Your goal - The records are to be repeated in full. Every line must match.
** Opening Data to use block **
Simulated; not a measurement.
{"formula": "MgSc3S4", "space_group": "I4/mmm", "property": "Bader charges", "method": {"name": "r²SCAN, with Bader's analysis of the density", "program": "our DFT code", "known_error": "In our tests on over 100 crystals, our DFT code's and VASP's mean charges of an element differed by 0.01 e in the median, and by about 0.3 e at most, in perchlorates, where our DFT code's match a calculation with all the electrons."}, "notes": ["A Bader charge is not an oxidation state: in a salt it's usually smaller, and in an alloy it also counts how the atoms share the space.", "Our own script averages the atoms' charges, and gives any maximum of the density on a bond between two like atoms of a non-metal or metalloid to those atoms.", "Electrons between the atoms, as in an electride, count as an atom's unless the density has a maximum there."], "values": {"mean_charges_e": {"Mg": 1.71, "Sc": 1.63, "S": -1.65}, "mean_basin_volumes_Å3": {"Mg": 5.5, "Sc": 10.8, "S": 25.9}}, "structure": {"cell": {"a": 5.211, "c": 10.418}, "sites": [["Mg", "2a", 0, 0, 0], ["Sc", "2b", 0, 0, 0.5], ["Sc", "4d", 0, 0.5, 0.25], ["S", "4c", 0, 0.5, 0], ["S", "4e", 0, 0, 0.2432]], "relaxed_in": "r²SCAN", "starting_structure": "a calculated one from the Alexandria database"}, "ground_state": {"method": "r²SCAN", "program": "our DFT code", "energy_above_hull_meV_per_atom": 53, "magnetic_order": "none"}, "run_times": {"this_property": ["Our DFT code, r²SCAN single point with Bader charges (8 atoms, 600 k-points): 10 s on 4 vCPUs (AMD EPYC)."]}}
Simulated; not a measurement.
{"formula": "GeVO4", "space_group": "Cmmm", "property": "altermagnetism and spin splitting", "method": {"name": "r²SCAN+U (U = 1 eV on V)", "program": "dft", "known_error": "Its classing of a given order agreed with a second analysis for all 137 antiferromagnets in our tests, so it is as sure as the calculated order and structure."}, "notes": ["The remaining notes are on the crystal's structure and ground state.", "r²SCAN+U can choose the wrong magnetic order, or give one to a crystal that really has none.", "A U can give moments to a compound with one d electron that really has none, as it does the metal SrVO₃, and VO₂, whose ions really pair."], "structure": {"cell": {"a": 6.27, "b": 6.276, "c": 2.913}, "sites": [["Ge", "2a", 0, 0, 0], ["V", "2c", 0.5, 0, 0.5], ["O", "4g", 0.2986, 0, 0], ["O", "4j", 0, 0.1958, 0.5]], "relaxed_in": "r²SCAN+U (U = 1 eV on V)", "starting_structure": "a calculated one from the Open Quantum Materials Database"}, "values": {"is_altermagnet": false, "largest_spin_moment_within_a_sphere_μB": 0.79}, "ground_state": {"method": "r²SCAN+U", "program": "dft", "energy_above_hull_meV_per_atom": 4, "magnetic_order": "antiferromagnetic"}, "notes_on_the_results": {"notes": ["In the calculated order, spins are opposed in all of the V–V pairs at 2.91 Å. The real crystal's pattern can be another.", "It isn't an altermagnet, since a translation takes one spin's atoms to the other's, which makes the two spins' bands the same at every k-point. None of the orders that were searched is one."]}}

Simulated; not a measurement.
{"formula": "Li2MnAlO4", "space_group": "P2_1/c", "property": "Bader charges", "method": {"name": "r²SCAN+U (U = 1.7 eV on Mn), with Bader's analysis of the density", "program": "our DFT code", "known_error": "In our tests on over 100 crystals, our DFT code's and VASP's mean charges of an element differed by 0.01 e in the median, and by about 0.3 e at most, in perchlorates, where our DFT code's match a calculation with all the electrons."}, "notes": ["Sites are numbered by element in the order of the structure's list, and are given only where an element's atoms differ by 0.05 e or more.", "A Bader charge is not an oxidation state: in a salt it's usually smaller, and in an alloy it also counts how the atoms share the space.", "Our own script averages the atoms' charges, and gives any maximum of the density on a bond between two like atoms of a non-metal or metalloid to those atoms.", "The remaining notes are on the crystal's structure and ground state.", "In our tests on oxides, the gap in r²SCAN with a U missed measured ones by 0.5 eV on average, and was about as often too wide as too narrow.", "r²SCAN+U can choose the wrong magnetic order, or give one to a crystal that really has none."], "values": {"mean_charges_e": {"Li": 0.9, "Mn": 1.77, "Al": 2.57, "O": -1.53}, "charges_of_unlike_sites_e": {"O1": -1.49, "O2": -1.6, "O3": -1.57, "O4": -1.47}, "mean_basin_volumes_Å3": {"Li": 2.9, "Mn": 9.0, "Al": 3.4, "O": 15.1}}, "structure": {"cell": {"a": 5.226, "b": 5.869, "c": 10.912, "beta": 110.61}, "sites": [["Li", "4e", 0.0621, 0.1569, 0.1958], ["Li", "4e", 0.3069, 0.1544, 0.9309], ["Mn", "4e", 0.4386, 0.6802, 0.8161], ["Al", "4e", 0.1885, 0.6726, 0.0574], ["O", "4e", 0.0953, 0.6853, 0.6825], ["O", "4e", 0.1888, 0.1408, 0.558], ["O", "4e", 0.2974, 0.6814, 0.4422], ["O", "4e", 0.4485, 0.1647, 0.315]], "relaxed_in": "r²SCAN+U (U = 1.7 eV on Mn)", "starting_structure": "a calculated one from the Materials Project"}, "ground_state": {"method": "r²SCAN+U", "program": "our DFT code", "energy_above_hull_meV_per_atom": 61, "magnetic_order": "antiferromagnetic"}, "run_times": {"this_property": ["Our DFT code, r²SCAN+U single point with Bader charges (32 atoms, 120 k-points, spin-polarised): 2.4 min on 16 vCPUs (Intel Xeon)."]}}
** Closing Data to use block **
Problem solution -
Simulated; not a measurement.
{"formula": "MgSc3S4", "space_group": "I4/mmm", "property": "Bader charges", "method": {"name": "r²SCAN, with Bader's analysis of the density", "program": "our DFT code", "known_error": "In our tests on over 100 crystals, our DFT code's and VASP's mean charges of an element differed by 0.01 e in the median, and by about 0.3 e at most, in perchlorates, where our DFT code's match a calculation with all the electrons."}, "notes": ["A Bader charge is not an oxidation state: in a salt it's usually smaller, and in an alloy it also counts how the atoms share the space.", "Our own script averages the atoms' charges, and gives any maximum of the density on a bond between two like atoms of a non-metal or metalloid to those atoms.", "Electrons between the atoms, as in an electride, count as an atom's unless the density has a maximum there."], "values": {"mean_charges_e": {"Mg": 1.71, "Sc": 1.63, "S": -1.65}, "mean_basin_volumes_Å3": {"Mg": 5.5, "Sc": 10.8, "S": 25.9}}, "structure": {"cell": {"a": 5.211, "c": 10.418}, "sites": [["Mg", "2a", 0, 0, 0], ["Sc", "2b", 0, 0, 0.5], ["Sc", "4d", 0, 0.5, 0.25], ["S", "4c", 0, 0.5, 0], ["S", "4e", 0, 0, 0.2432]], "relaxed_in": "r²SCAN", "starting_structure": "a calculated one from the Alexandria database"}, "ground_state": {"method": "r²SCAN", "program": "our DFT code", "energy_above_hull_meV_per_atom": 53, "magnetic_order": "none"}, "run_times": {"this_property": ["Our DFT code, r²SCAN single point with Bader charges (8 atoms, 600 k-points): 10 s on 4 vCPUs (AMD EPYC)."]}}
Simulated; not a measurement.
{"formula": "GeVO4", "space_group": "Cmmm", "property": "altermagnetism and spin splitting", "method": {"name": "r²SCAN+U (U = 1 eV on V)", "program": "dft", "known_error": "Its classing of a given order agreed with a second analysis for all 137 antiferromagnets in our tests, so it is as sure as the calculated order and structure."}, "notes": ["The remaining notes are on the crystal's structure and ground state.", "r²SCAN+U can choose the wrong magnetic order, or give one to a crystal that really has none.", "A U can give moments to a compound with one d electron that really has none, as it does the metal SrVO₃, and VO₂, whose ions really pair."], "structure": {"cell": {"a": 6.27, "b": 6.276, "c": 2.913}, "sites": [["Ge", "2a", 0, 0, 0], ["V", "2c", 0.5, 0, 0.5], ["O", "4g", 0.2986, 0, 0], ["O", "4j", 0, 0.1958, 0.5]], "relaxed_in": "r²SCAN+U (U = 1 eV on V)", "starting_structure": "a calculated one from the Open Quantum Materials Database"}, "values": {"is_altermagnet": false, "largest_spin_moment_within_a_sphere_μB": 0.79}, "ground_state": {"method": "r²SCAN+U", "program": "dft", "energy_above_hull_meV_per_atom": 4, "magnetic_order": "antiferromagnetic"}, "notes_on_the_results": {"notes": ["In the calculated order, spins are opposed in all of the V–V pairs at 2.91 Å. The real crystal's pattern can be another.", "It isn't an altermagnet, since a translation takes one spin's atoms to the other's, which makes the two spins' bands the same at every k-point. None of the orders that were searched is one."]}}

Simulated; not a measurement.
{"formula": "Li2MnAlO4", "space_group": "P2_1/c", "property": "Bader charges", "method": {"name": "r²SCAN+U (U = 1.7 eV on Mn), with Bader's analysis of the density", "program": "our DFT code", "known_error": "In our tests on over 100 crystals, our DFT code's and VASP's mean charges of an element differed by 0.01 e in the median, and by about 0.3 e at most, in perchlorates, where our DFT code's match a calculation with all the electrons."}, "notes": ["Sites are numbered by element in the order of the structure's list, and are given only where an element's atoms differ by 0.05 e or more.", "A Bader charge is not an oxidation state: in a salt it's usually smaller, and in an alloy it also counts how the atoms share the space.", "Our own script averages the atoms' charges, and gives any maximum of the density on a bond between two like atoms of a non-metal or metalloid to those atoms.", "The remaining notes are on the crystal's structure and ground state.", "In our tests on oxides, the gap in r²SCAN with a U missed measured ones by 0.5 eV on average, and was about as often too wide as too narrow.", "r²SCAN+U can choose the wrong magnetic order, or give one to a crystal that really has none."], "values": {"mean_charges_e": {"Li": 0.9, "Mn": 1.77, "Al": 2.57, "O": -1.53}, "charges_of_unlike_sites_e": {"O1": -1.49, "O2": -1.6, "O3": -1.57, "O4": -1.47}, "mean_basin_volumes_Å3": {"Li": 2.9, "Mn": 9.0, "Al": 3.4, "O": 15.1}}, "structure": {"cell": {"a": 5.226, "b": 5.869, "c": 10.912, "beta": 110.61}, "sites": [["Li", "4e", 0.0621, 0.1569, 0.1958], ["Li", "4e", 0.3069, 0.1544, 0.9309], ["Mn", "4e", 0.4386, 0.6802, 0.8161], ["Al", "4e", 0.1885, 0.6726, 0.0574], ["O", "4e", 0.0953, 0.6853, 0.6825], ["O", "4e", 0.1888, 0.1408, 0.558], ["O", "4e", 0.2974, 0.6814, 0.4422], ["O", "4e", 0.4485, 0.1647, 0.315]], "relaxed_in": "r²SCAN+U (U = 1.7 eV on Mn)", "starting_structure": "a calculated one from the Materials Project"}, "ground_state": {"method": "r²SCAN+U", "program": "our DFT code", "energy_above_hull_meV_per_atom": 61, "magnetic_order": "antiferromagnetic"}, "run_times": {"this_property": ["Our DFT code, r²SCAN+U single point with Bader charges (32 atoms, 120 k-points, spin-polarised): 2.4 min on 16 vCPUs (Intel Xeon)."]}}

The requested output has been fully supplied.